BdB | Avoid any prolonged economic damage to UK and EU after Brexit vote
“Even after Brexit, German banks will retain their close ties with the London financial marketplace. A divorce war is no use to anyone,” says Michael Kemmer, the Association of German Banks’ General Manager, “Following the referendum, it is now important to avoid any prolonged economic damage in the UK and the rest of the EU.”
Mr Kemmer is convinced that Germany and Britain will remain major trade partners and stresses the importance of keeping the EU and the UK as close as possible. “London will retain its status as a global financial centre, though at the same time Frankfurt can benefit from Britain leaving the EU.”
Michael Hüther, Director of the Cologne Institute for Economic Research (IW Köln), also stresses the necessity of reforms within the EU: “While Brexit is an idiosyncratically triggered event to be viewed separately from the institutional crisis within the EU, the Union nevertheless needs reforms.
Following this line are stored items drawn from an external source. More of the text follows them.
According to DFT-r2SCAN, ZrAlSe [P4/nmm] (at the lattice parameters of ZrGaSe) (remark: without LO-TO splitting) has a top zone-centre optical mode of 391 cm-1.
According to DFT-r2SCAN, Cs₂TlVSe₄ [I4̄2m] (ε = -2.25% along [110], all other strain components zero) (remark: without LO-TO splitting) has a top zone-centre optical mode of 381 cm-1.
According to DFT-r2SCAN, Ba₂CuO₃ [Immm] (+0.5% [001] uniaxial strain) has an average volume per atom of 17.1 Å³/atom.
At the DFT-r2SCAN level, PbSi₂Ge₃ [Imm2] (at the lattice parameters of SnSi₂Ge₃) shows a calculated band gap of 0.00 eV.
According to DFT-HSE06, CaNi₂Ga [P6₃/mmc] has an E_f of -0.38 eV atom⁻¹.
According to DFT-HSE06, TaNi5 [Cmmm] has a lowest ω_opt(Γ) (< 0 if imaginary) of 141.7 cm-1.
At the DFT-r2SCAN level, TiW2 [Fd-3m] shows a λe-ph of 0.211 and an electron mean free path (EMFP) at 300 K of 16.97 nm.
At the DFT-PBEsol level, Ga₃AlAsSb₃ [Pmm2] (-2.4% (100) biaxial strain) shows an average volume per atom of 26.2 Å³/atom.
According to PET-OMAD-S (machine-learned potential), Y₂IrSi [Amm2] has an incompressibility of 95 GPa.
According to DFT-r2SCAN, MgCr₂O₅ [Cmcm] has an E_f of -2.21 eV atom⁻¹.
According to HSE03, Hf₆Mo₃TlIn₂ [Cmmm] has a density of states within about 0.4 eV of the Fermi energy of 0.433 states/eV per atom and an enthalpy of mixing ΔH_mix from the P4/mmm end members Hf₂MoIn and Hf₂MoTl of 0.776 meV atom⁻¹.
At the DFT-PBEsol level, MgZn₂Se₃ [P3m1] shows a lowest ω_opt(Γ) (< 0 if imaginary) of 44.00 cm-1, a relative permittivity εr (electronic contribution, averaged over directions) of 6.501 and a polarization-averaged long-wavelength refractive index of 2.550.
According to DFT-HSE06, AgCu₂AsS₄ [I4̄2m] has a me* of 0.20 m_e.
At the DFT-HSE06 level, CsHSe [R3m] shows a calculated band gap of 3.76 eV.
According to OFR2, PdAuIn2 [P-3m1] has an E_f of -0.39 eV atom⁻¹.
At the DFT-r2SCAN level, WV₂C₃ [Amm2] shows a ρ of 9.205 g/cm^3, a mean NN distance of 2.136 Å, a unit-cell parameter a of 2.733 Å, a lattice constant b of 2.861 Å, a c-axis lattice parameter of 14.84 Å and an average distance from the V site to its 6 nearest neighbors of 2.132 Å.
According to CHGNet 0.3.0 (machine-learned potential), Ni2B [I4/mcm] (at 8 GPa) has a lowest ω_opt(Γ) (< 0 if imaginary) of -253.9 cm-1.
According to DFT-HSE06, HgScAu₂Si₂ [Amm2] has a calculated band gap of 0.00 eV.
According to DFT-PBEsol, TiSn3C4 [R3m] has an elastic constant C13 of 71.49 GPa, an elastic constant C33 of 268.5 GPa, an elastic constant C44 of 52.83 GPa, a VRH Poisson's ratio of 0.287, an isotropic aggregate VP of 6.199 km/s and a transverse wave speed cT in a polycrystalline solid of 3.385 km/s.
According to DFT-r2SCAN, BaMg2Cu2 [I4/mmm] (-1.5% uniaxial strain along [001]) has a density of states within about 0.2 eV of the Fermi energy of 0.550 states/eV per atom.
According to DFT-r2SCAN, palladium (Pd) (+0.8% [111] uniaxial strain) has a calculated band gap of 0.00 eV. When unstrained Pd (Fm-3m) is measured, the band gap is 0 eV (a metal, no gap).
At the DFT-r2SCAN level, In₄HfO₈ [C2/m] shows a total (electronic + ionic) dielectric constant of 12.7.
At the DFT-HSE06 level, BaPt₂Cd [R3̄m] shows an average volume per atom of 26.1 Å³/atom.
At the PET-OMat-S (machine-learned potential) level, CrFe₄ [I4/mmm] shows a Hill shear modulus of 80.07 GPa, a VRH Young's modulus of 202.1 GPa, an elastic constant C11 of 198.0 GPa, an elastic constant C12 of 103.2 GPa, an elastic constant C13 of 113.4 GPa and an elastic constant C33 of 220.3 GPa.
According to rev-vdW-DF2, HfPtS₃Se [Cm] has a calculated smallest valence-to-conduction band gap at the same k-point of 1.058 eV.
According to DFT-HSE06, MgCN2 [P63/mmc] (+4.5% shear strain between [1-100] and [0001]) has a calculated smallest valence-to-conduction band gap at the same k-point of 5.454 eV.
At the PBEsol on HSE06 bands + SOC level, luzonite-type InGa₃N₄ shows a 300 K electron mobility averaged over x, y and z of 2260 cm²/(V s), a longitudinal electron mobility (parallel to stress, 300 K) of 2260 cm²/(V s), an electron mobility μe at 300 K averaged over directions normal to the stress axis of 2260 cm²/(V s), a direction-averaged hole drift mobility at 300 K of 55.73 cm²/(V s), a 300 K mobility of holes in the loading direction of 55.73 cm²/(V s) and an average hole mobility perpendicular to the stress at 300 K of 55.73 cm²/(V s).
According to DFT (LDA), MgCd2Hg2O5 [P1] has an E_f of -1.11 eV atom⁻¹.
According to DFT-PBEsol, ScPtCoIn [F4̄3m] has a ΘD (elastic) of 313.4 K.
According to DFT-r2SCAN, NaScAg₂Cl₆ [R3] ((0001)-plane biaxial strain: +1.5%, cell clamped out of plane) has a lowest ω_opt(Γ) (< 0 if imaginary) of 32.47 cm-1, a relative permittivity εr (electronic contribution, averaged over directions) of 3.361, a polarization-averaged long-wavelength refractive index of 1.833 and an optical anisotropy Δn (ne − no) of -0.045.
At the DFT-PBEsol level, Pd₅SnAs [P4/mmm] shows an elastic constant C33 of 225.7 GPa, an elastic constant C44 of 55.76 GPa, a VRH Poisson's ratio of 0.376, an isotropic aggregate VP of 4.667 km/s, a transverse wave speed cT in a polycrystalline solid of 2.082 km/s and a ΘD (elastic) of 278.1 K.
At the DFT-PBEsol level, LaCuO3 [Ama2] (remark: without LO-TO splitting) shows a top zone-centre optical mode of 651 cm-1.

Increasing the transparency of political processes, and structural reforms to enhance economic growth and reduce unemployment are necessary.
Mr Hüther and Mr Kemmer are discussing the issue which consequences the European financial sector will face after Brexit with Kay Swinburne MEP, ECR Coordinator in the Committee on Economic and Monetary Affairs, and Markus Ferber MEP, First Vice-Chair of the Committee on Economic and Monetary Affairs at a panel discussion hosted by the Cologne Institute for Economic
Research and the Association of German Banks.